Only massive efficiency savings can spare social care funding

The Westminster Health Select Committee has said efficiency gains will need to be made ‘on an unprecedented scale’ in health and social care in England, despite earlier assurances from care services minister Paul Burstow that local authorities have no excuses to make cuts to adult social care.

In a report on public expenditure last week the Committee rejected the minister’s previous assertion that an increase of £2 billion in annual funding for adult social care, revealed in the Comprehensive Spending Review in October, meant there was ‘no justification for local authorities to slash and burn or for local authorities to tighten eligibility as far as the settlement goes’.

The report stated: ‘The secretary of state [for the Department of Health] told us that the Spending Review settlement, coupled with the two year pay freeze, will provide councils with the necessary resources to sustain current eligibility levels for social care. The evidence submitted to us, including the evidence submitted by the government itself, does not allow us to agree.
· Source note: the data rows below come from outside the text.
Estimates from a network trained on simulations for real and hypothetical materials (not first-principles results).

| Crystal | Symmetry | Case | Method | Remark | Result |
|---|---|---|---|---|---|
| Ga(010)/rutile-type SnO2(110) stack | - | - | ML-r²SCAN+rVV10 | this method failed a lab check | interface separation energy 1.62 J m-2 |
| As(0001) (R-3m) on TiS2(0001) (P-3m1) | - | - | ML-r²SCAN+rVV10 | this method failed a lab check | work of separation per unit area 0.39 J m-2 |
| amorphous B44N43Au13 | - | - | ML-r2SCAN | a learned potential made the glass | formation energy E_f -1.00 eV/atom |
| Ca2Cu2Si | Immm | - | ML-r2SCAN | without LO-TO splitting | highest phonon wavenumber at q = 0 (without LO–TO splitting) 271 cm⁻¹ |
| O24Os3Rb8V5 | Pm-3m, cubic | - | ML-HSE06 | - | estimated band gap 1.70 eV |
| bilayer KC3H3O3 | - | - | ML-r²SCAN+rVV10 | this method failed a lab check | separation energy per unit area 0.223 J m-2 |
| BiPO4 | I41/amd | - | ML-r2SCAN | - | shear modulus of elasticity 45.7 GPa |
| Be(0001)/Ga2O3(100) (β-gallia type) stack | - | - | ML-r²SCAN+rVV10 | this method failed a lab check | interface separation energy 0.78 J m-2 |
| AsBrCa2 | R-3m, rhombohedral | - | ML-DD-r²SCANH with spin-orbit coupling | - | estimated band gap 2.64 eV |
| MgIn2S4 (magnesium indium sulfide) | Fd-3m, cubic | Al(Mg), at the chemical potential limit most favorable to the defect | ML-r²SCAN with HSE06 band edges | further charges may be stable | formation energy (E_F = E_g/2) -0.50 eV |
| amorphous As50Ge50 | - | - | ML-r²SCAN+rVV10 | a learned potential made the glass | modulus of elasticity 49.0 GPa |
| BaTaPd2 | P4/mmm | (001) surface | ML-r2SCAN | - | vacuum work function 1.90 eV |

Councils will need to sustain further efficiency savings of up to 3.5% per annum to avoid reducing their levels of care, and this will not be easy.
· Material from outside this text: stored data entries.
Properties predicted by machine learning for real and hypothetical materials (not simulated directly):

Within ML-r2SCAN shifted to the HSE06 gap, BaSm$_{2}$Si$_{2}$GeO$_{10}$ (space group C2/c) is found to have a Δn(589 nm) of 0.030.
Zn$_{3}$O$_{2}$At$_{2}$ (space group C2/m) was studied in ML-r2SCAN+rVV10 shifted to the HSE06 gap, where its Δn(589 nm) equals 0.26.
Estimates, from a fitted model

For each compound: ML-estimated band gap [eV]; ML-estimated Debye temperature [kelvin]; ML-estimated atomic volume [Å³]; ML-estimated formation enthalpy [eV atom⁻¹]
hexagonal H$_{1.98}$Cl$_{0.02}$ [P6$_3$/mmc], 13.61, 126, 13.57, 0.04
Pr1.96Nd0.04MgTiO6, 3.69, 497, 12.08, -3.55
Fe$_5$IO$_7$, 1.79, 384, 12.97, -1.52
Al$_{0.36}$Mn$_{0.64}$N, 1.60, 634, 10.11, -0.83
Bi$_2$S$_{0.39}$Se$_{2.61}$, 0.38, 181, 28.0, -0.30
SbRhC, 0.85, 353, 15.29, 0.16
Ag$_3$Sb$_{0.8}$As$_{0.2}$Se$_3$, 1.69, 118, 23.9, -0.17
GaAs$_{0.9}$N$_{0.1}$, 1.13, 346, 21.4, -0.38
Lu$_{0.2}$Dy$_{0.8}$VO$_4$, 3.65, 413, 13.35, -3.17
Al$_{0.68}$Sb$_{1.32}$Te$_{0.03}$, 0.78, 237, 27.0, -0.19
Nb$_{0.95}$Ta$_{0.05}$Cl$_5$, 2.63, 167, 26.6, -1.38
Cs5Ce(PSe3)4, 2.09, 133, 33.7, -1.04
NdCd$_3$CoO$_6$, 1.86, 327, 12.89, -1.85
EuSeO, 1.19, 255, 19.05, -2.52
Na$_2$ZnGe$_3$Se$_8$, 2.39, 186, 26.3, -0.64
Y$_4$GaSb$_{0.7}$Er$_{0.3}$S$_9$, 2.24, 304, 22.0, -1.87
Ba1.724Sr0.04H2.529I, 3.08, 204, 24.3, -1.10
Nd$_{11}$CuMo$_3$Cl$_9$O$_{22}$, 2.50, 339, 15.74, -3.02
Cu$_2$ZnSn$_{0.6}$Si$_{0.4}$S$_4$, 1.89, 324, 19.23, -0.63
La$_2$Mg$_3$O$_6$, 5.50, 508, 12.56, -3.35
Ag2PdI0.1Cl3.9, 1.92, 138, 23.6, -0.64
Al$_{0.8}$In$_{0.2}$P, 2.41, 451, 21.4, -0.69
La$_2$Ta$_3$InFe$_2$O$_{15}$, 2.50, 423, 12.35, -2.87
LiBaVO$_4$, 3.65, 352, 14.53, -2.85
Bi$_4$Ba$_7$Se$_{13}$, 1.04, 184, 32.4, -1.46
HgCr1.95Ir0.05S4, 1.31, 240, 19.05, -0.74
KLiAlInO4, 4.55, 460, 12.84, -2.45
scandium iodide, 2.76, 134, 38.3, -1.40
Ta$_{0.5}$Hf$_{0.26}$N$_{0.5}$O$_{1.74}$, 2.96, 382, 12.94, -2.56
FeI$_2$O$_6$, 2.31, 261, 14.55, -0.69
Li$_2$In$_{1.88}$Ga$_{0.12}$GeS$_6$, 3.41, 272, 22.4, -0.92
Br$_4$C$_6$Hg$_4$N$_6$S$_6$Zn, 3.22, 147, 22.6, 0.00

‘Although we welcome the government’s identification of additional resources for social care, through the mechanism of the Personal Social Services Grant (PSSG), the fact is that this funding is now part of the general local authority revenue grant which will reduce from £28 billion this year to £21.9 billion in 2014-15,’ the report stated, adding a concern that the increases in the PSSG would not be reflected in changes in actual overall spending on social care.

BASW England manager Ruth Cartwright said the news was confirmation of what she had long suspected. In her blog on the BASW website she stated: ‘It was never going to be true was it? Paul Burstow and Andrew Lansley [secretary of state for health] were assuming efficiency savings of 3%, ignoring the way services, staffing levels and staff support have already been reduced to a minimum by years of funding not keeping up with need, but even that would not have sufficed given the money that is actually available.’

The committee said the government had not been clear enough on its vision for how savings could be made in the NHS and that it was vital that the savings were made by efficiency gains rather than through cuts, particularly given the ‘uncertain landscape of the NHS reorganisation’. The government would need to maintain ‘close financial oversight’ during the transitional period of the re-organisation, it added.

Improved interaction between health and social care is critical if cost savings on both sides are to be made, it noted.

Ruth Cartwright urged social workers in adult services to ‘brace ourselves for the reality’ before suggesting that in future ‘we take whatever our ministers say with a large pinch of salt’.